KYA released an issue brief today that says the credit would piggyback onto the federal earned income credit. That could yield up to $337 per applicant, with little to no administrative cost to state government.

While the prospect of tax reform is looking like a long shot in next year’s budgetary session of the General Assembly, KYA Executive Director Terry Brooks says the bipartisan pedigree of the federal earned income tax credit could help usher its inclusion into the state tax code.

“You’ve got a tax idea that was invented by Richard Nixon, championed by Ronald Reagan, and most recently President Obama,” he says. “That says to state legislators this doesn’t have anything to do with ideologies, it doesn’t have anything to do with politics, it has to do with results.”

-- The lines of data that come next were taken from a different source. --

Simulation summary

When the gas-phase dissociative electron attachment e⁻ + AlCl(NEtMe) → AlCl + NEtMe⁻ is calculated with CCSD(T)//ωB97X-D3(BJ) (remark: not checked against measurements), the 0 K thermochemical limit for the reaction is 1.27 eV.

When the electron-induced dipolar dissociation of gaseous ZrH₂F₂ into F⁻ and ZrH₂F⁺ is calculated with r²SCAN-D4//ωB97X-D3(BJ) (remark: not checked against measurements), the 0 K thermochemical limit for the reaction is 11.16 eV.

We ran ωB97M-V//ωB97X-D3(BJ) on the gas-phase ion-pair formation e⁻ + Rh(hfac)(CO)2 → Rh(hfac)(CO)⁻ + CO⁺ + e⁻ (hfac: hexafluoroacetylacetonato) (remark: not checked against measurements) and found that its 0 K thermochemical limit for the reaction is 13.99 eV.

When the gas-phase dissociative ionization e⁻ + GaMe(PH3) → GaMe + PH3⁺ + 2 e⁻ is calculated with CCSD(T)//ωB97X-D3(BJ) (remark: not checked against measurements), the 0 K thermochemical limit for the reaction is 9.91 eV.

When the appearance of H⁺ from gaseous BaH₂ under electron impact (co-products: BaH + 2 e⁻) is calculated with PBE0-D3(BJ)//ωB97X-D3(BJ) (remark: not checked against measurements), the 0 K thermochemical limit for the reaction is 15.96 eV.

When the reaction CF₂=CH(g) + e⁻ → C₂HF⁺(g) + F(g) + 2e⁻ (parent molecule: 2,2-difluorovinyl radical) is calculated with CCSD(T)//ωB97X-D3(BJ) (remark: not checked against measurements), the 0 K thermochemical limit for the reaction is 13.83 eV.

We ran ωB97M-V//ωB97X-D3(BJ) on the appearance of H⁺ from gaseous CHF₂CF₂ under electron impact (co-products: C₂F₄ + 2 e⁻) (parent molecule: 1,1,2,2-tetrafluoroethyl radical) (remark: not checked against measurements) and found that its 0 K thermochemical limit for the reaction is 15.53 eV.

When the electron-induced dipolar dissociation of gaseous IrF₃Cl into Cl⁻ and IrF₃⁺ is calculated with r²SCAN-D4//ωB97X-D3(BJ) (remark: not checked against measurements; includes a large, rough spin-orbit shift; a ground state's spin is unsure), the 0 K thermochemical limit for the reaction is 10.41 eV.

We ran CCSD(T)//ωB97X-D3(BJ) on the gas-phase dipolar dissociation e⁻ + Al(SH) → Al⁺ + SH⁻ + e⁻ (remark: not checked against measurements) and found that its 0 K thermochemical limit for the reaction is 7.61 eV.

We ran PBE0-D3(BJ)//ωB97X-D3(BJ) on the gas-phase dissociative ionization e⁻ + Co(CO)2(NO) → Co(CO)(NO)⁺ + CO + 2 e⁻ (remark: not checked against measurements) and found that its 0 K thermochemical limit for the reaction is 8.89 eV.

We ran PBE0-D3(BJ)//ωB97X-D3(BJ) on dissociative electron attachment to gas-phase ScCl₂I yielding ScCl₂⁻ + I (remark: not checked against measurements) and found that its 0 K thermochemical limit for the reaction is 2.27 eV.

When the gas-phase dissociative electron attachment e⁻ + BOBr → BBr⁻ + O is calculated with B2GP-PLYP-D3(BJ)//ωB97X-D3(BJ) (remark: not checked against measurements), the 0 K thermochemical limit for the reaction is 8.18 eV.

We ran PBE0-D3(BJ)//ωB97X-D3(BJ) on the appearance of H⁺ from gaseous MoO₂H under electron impact (co-products: MoO₂ + 2 e⁻) (remark: not checked against measurements) and found that its 0 K thermochemical limit for the reaction is 16.56 eV.

When the gas-phase dissociative electron attachment e⁻ + HNiPr2 → (CH3)2CHNHC(CH3)2 + H⁻ (parent molecule: diisopropylamine) is calculated with B2GP-PLYP-D3(BJ)//ωB97X-D3(BJ) (remark: not checked against measurements), the 0 K thermochemical limit for the reaction is 3.19 eV.

When the gas-phase dissociative ionization e⁻ + YCp → Y + Cp⁺ + 2 e⁻ is calculated with PBE0-D3(BJ)//ωB97X-D3(BJ) (remark: not checked against measurements; a ground state's spin is unsure; an atom's spin-orbit lowering may be too small), the 0 K thermochemical limit for the reaction is 12.21 eV.

We ran PBE0-D3(BJ)//ωB97X-D3(BJ) on the dissociation of an isolated GeCl₂Br₂ molecule into GeCl₂Br and Br⁻ upon capture of a free electron (remark: not checked against measurements) and found that its 0 K thermochemical limit for the reaction is -0.16 eV.

We ran ωB97M-V//ωB97X-D3(BJ) on the appearance of I⁺ from gaseous WI₆ under electron impact (co-products: WI₅ + 2 e⁻) (remark: not checked against measurements; far from the other functionals; includes a large, rough spin-orbit shift; the neutral has a lower form) and found that its 0 K thermochemical limit for the reaction is 10.52 eV.

When the electron-induced ion-pair dissociation of gaseous CoCl₂(OH₂) into H₂O⁺ and CoCl₂⁻ is calculated with ωB97M-V//ωB97X-D3(BJ) (remark: not checked against measurements), the 0 K thermochemical limit for the reaction is 10.64 eV.

When the gas-phase dissociative ionization e⁻ + SiH(vinyl) → Si(vinyl) + H⁺ + 2 e⁻ is calculated with B2GP-PLYP-D3(BJ)//ωB97X-D3(BJ) (remark: not checked against measurements), the 0 K thermochemical limit for the reaction is 16.75 eV.

We ran ωB97M-V//ωB97X-D3(BJ) on the AsF₂⁺ + Br + 2e⁻ channel in electron ionization of gaseous AsF₂Br (remark: not checked against measurements) and found that its 0 K thermochemical limit for the reaction is 11.79 eV.

We ran PBE0-D3(BJ)//ωB97X-D3(BJ) on the gas-phase dissociative electron attachment e⁻ + Mo(iPrCp)2H2 → Mo(iPrCp)2H⁻ + H (remark: not checked against measurements) and found that its 0 K thermochemical limit for the reaction is 2.03 eV.

When the gas-phase dissociative ionization e⁻ + Si(NH2)(OMe) → Si(NH2) + OCH3⁺ (rearranged) + 2 e⁻ is calculated with PBE0-D3(BJ)//ωB97X-D3(BJ) (remark: not checked against measurements), the 0 K thermochemical limit for the reaction is 11.72 eV.

When the process e⁻ + V(NH₂)₂ → V(NH₂)⁻ + NH₂ (DEA, gas phase) is calculated with B2GP-PLYP-D3(BJ)//ωB97X-D3(BJ) (remark: not checked against measurements), the 0 K thermochemical limit for the reaction is 3.19 eV.

When the gas-phase dissociative electron attachment e⁻ + BMe2(NMe2) → BMe(NMe2) + CH3⁻ is calculated with PBE0-D3(BJ)//ωB97X-D3(BJ) (remark: not checked against measurements), the 0 K thermochemical limit for the reaction is 4.28 eV.

When the gas-phase dissociative ionization e⁻ + n-C3F7I → CF3CFCF2I⁺ (rearranged) + F + 2 e⁻ (parent molecule: heptafluoro-1-iodopropane) is calculated with B2GP-PLYP-D3(BJ)//ωB97X-D3(BJ) (remark: this method's mean absolute error is over its lab check's limit), the 0 K thermochemical limit for the reaction is 13.15 eV.

When electron-impact ion-pair formation from gas-phase Cu(OH)₂ yielding Cu(OH)⁺ and OH⁻ is calculated with CCSD(T)//ωB97X-D3(BJ) (remark: not checked against measurements), the 0 K thermochemical limit for the reaction is 10.53 eV.

When the gas-phase ion-pair formation e⁻ + AlMe(NHMe) → AlMe⁺ + NHMe⁻ + e⁻ is calculated with ωB97M-V//ωB97X-D3(BJ) (remark: not checked against measurements), the 0 K thermochemical limit for the reaction is 9.85 eV.

When dissociative electron attachment to gas-phase ReO₂(OH) yielding ReO(OH)⁻ + O is calculated with B2GP-PLYP-D3(BJ)//ωB97X-D3(BJ) (remark: not checked against measurements), the 0 K thermochemical limit for the reaction is 5.43 eV.

We ran ωB97M-V//ωB97X-D3(BJ) on the gas-phase ion-pair formation e⁻ + SiMe3F → SiMe2F⁺ + CH3⁻ + e⁻ (remark: not checked against measurements) and found that its 0 K thermochemical limit for the reaction is 10.67 eV.

We ran ωB97M-V//ωB97X-D3(BJ) on the gas-phase dissociative ionization e⁻ + BH(NEt2) → BH⁺ + NEt2 + 2 e⁻ (remark: not checked against measurements) and found that its 0 K thermochemical limit for the reaction is 14.26 eV.

We ran PBE0-D3(BJ)//ωB97X-D3(BJ) on the gas-phase dissociative electron attachment e⁻ + AlMe3(OH2) → AlMe2(OH2)⁻ (as loosely held pieces) + CH3 (remark: not checked against measurements) and found that its 0 K thermochemical limit for the reaction is 2.76 eV.

We ran ωB97M-V//ωB97X-D3(BJ) on the neutral F loss channel in DEA to gaseous (COF)₂ leaving OCFCO⁻ as a loosely bound complex (parent molecule: oxalyl fluoride) (remark: not checked against measurements) and found that its 0 K thermochemical limit for the reaction is 2.52 eV.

Brooks says data from the report suggests that the credit would help pay for itself by spurring spending in Kentucky communities. 

“We know that families who get earned income credits are not gonna take that refund and put it in their off-shore account,” he says. “Instead, they’re going to be spending money at the local hardware store, at the local car repair shop, at the appliance store. They’re gonna be taking their kids to the department store to buy them clothes for school.”

Last year, more than 400,000 Kentucky taxpayers claimed $912 million from the federal earned income tax credit. If enacted, a state income credit could generate an estimated $134 million more for low and middle income families.